EXERCISE INSTRUCTIONS: Extract, without alteration, each line from the start of the listing to the line bearing "Answer: magnetic moment 0.55 μB/atom".

DATA UNDER STUDY:
HSE06 run on MgCd2ZnO4 (C2/m), (010) surface, 6.3 Å film finished: valence band maximum below the vacuum level = 5.56 eV
r2SCAN run on MgHg4SeTe4 (Imm2), (100) surface, 6.8 Å film finished: valence band maximum below the vacuum level = 5.09 eV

Calculated properties

Task: estimate the PBEsol result for MnNiN in P2₁2₁2, no. 18 (2:2 superlattice).
Answer: magnetic moment 0.55 μB/atom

When a two-dimensional crystal of Mn2AsPSe6 is calculated with r2SCAN+rVV10, the maximum atom-resolved spin moment is 3.939 Bohr magnetons.
We ran PBE+U on Cr3BTeO9 (P63) and found that its maximum atom-resolved spin moment is 2.960 Bohr magnetons.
crystal; symmetry; theory; lattice constant a [Å]; lattice constant c [Å]; density [g/cm³]; mean distance to the nearest neighbour [Å]; measured
Al3PAs2; I-4m2; DFT-PBEsol; 3.970; 16.80; 3.282; 2.420; -
TaMoN; P4/nmm; DFT-PBEsol; 3.068; 7.752; 13.24; 2.169; a = 3.081, c = 7.8 Å (diffraction)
First-principles data

Q: What does rMGGAC give for Li2YSbSe4 (space group No. 10)?
A: The calculated band gap is 1.8 eV.

Q: What does PBE0+SOC give for Mg2Zn2S3Te (space group Amm2) (-3.6% uniaxial strain along [010])?
A: The calculated smallest direct gap is 2.614 eV, the energy relative to the unstrained cell is 6.870 meV/atom and the uniaxial stress, positive in tension is -2.621 GPa.

Task: estimate the OFR2 result for Hf2V3Pt (space group No. 166) (-1.5% uniaxial strain along [0001]).
Answer: density of states within about 0.2 eV of the Fermi level 0.826 states/eV per atom, energy relative to the unstrained cell 3.019 meV/atom and uniaxial stress, positive in tension -3.630 GPa

Q: What does r2SCAN give for In5Ga2P5As2 (space group No. 160)?
A: The volume is 25 Å³ per atom.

Simulation summary

Formula; Space group; Functional; Remark; Energy of formation [eV/atom]
rhombohedral Ag₃TaS₃Te; R3m; rSCAN; doubtful: it includes the strain energy of another functional's geometry; -0.53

{"formula": "water-solvated [Pb(NO3)(OH)(H2O)2] complex", "case": "roughly square pyramidal, singlet, ligand bound by 2 O; ligand, in any protonation state: nitrate", "xc": "ωB97M-V/SMD//B3LYP-D4 with no outer waters", "lowest Wiberg bond order from Pb to the ligand's O": 0.11, "highest Wiberg bond order from Pb to the ligand's O": 0.17, "Wiberg index for the lead–hydroxide bond": 0.60, "lowest Pb–O(H2O) WBI": 0.18, "highest Wiberg bond index (WBI) between Pb and a coordinated water molecule": 0.22}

Simulation summary

PBE0-D3(BJ)//ωB97X-D3(BJ) run on RhFCl + F⁺ + 2e⁻ channel in the electron ionization of gas-phase RhF2Cl (remark: not checked against measurements) finished: thermochemical threshold energy at 0 K = 20.30 eV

* Na14LiBa14N6 in Fm-3m: r2SCAN meta-GGA electrons per atom (filled shells, Ba 5p) 6.0, band centre from the Fermi level (filled shells, Ba 5p) -13.98 eV, electrons per atom (filled shells, N 2p) 4.7, band centre from the Fermi level (filled shells, N 2p) -1.95 eV
* HfMnCu4 in F-43m: r2SCAN meta-GGA electrons per atom (filled shells, Hf 5d) 3.4, band centre from the Fermi level (filled shells, Hf 5d) -2.67 eV, electrons per atom (filled shells, Mn 3d) 5.4, band centre from the Fermi level (filled shells, Mn 3d) -3.49 eV, electrons per atom (filled shells, Cu 3d) 9.7, band centre from the Fermi level (filled shells, Cu 3d) -3.38 eV
* Na5US5 in C2/m: r2SCAN meta-GGA electrons per atom (filled shells, U 6d) 2.7, electrons per atom (filled shells, U 5f) 2.8, band centre from the valence band top (filled shells, U 5f) -0.81 eV, electrons per atom (filled shells, S 3p) 4.9, band centre from the valence band top (filled shells, S 3p) -1.65 eV
* Cs2KCuCl6 in Fm-3m, #225: r2SCAN+rVV10 electrons per atom (filled shells, Cs 5p) 6.0, band centre from the valence band top (filled shells, Cs 5p) -5.97 eV, electrons per atom (filled shells, K 3p) 6.0, band centre from the valence band top (filled shells, K 3p) -11.39 eV, electrons per atom (filled shells, Cu 3d) 9.1, band centre from the valence band top (filled shells, Cu 3d) -3.20 eV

YOUR SOLUTION:
HSE06 run on MgCd2ZnO4 (C2/m), (010) surface, 6.3 Å film finished: valence band maximum below the vacuum level = 5.56 eV
r2SCAN run on MgHg4SeTe4 (Imm2), (100) surface, 6.8 Å film finished: valence band maximum below the vacuum level = 5.09 eV

Calculated properties

Task: estimate the PBEsol result for MnNiN in P2₁2₁2, no. 18 (2:2 superlattice).
Answer: magnetic moment 0.55 μB/atom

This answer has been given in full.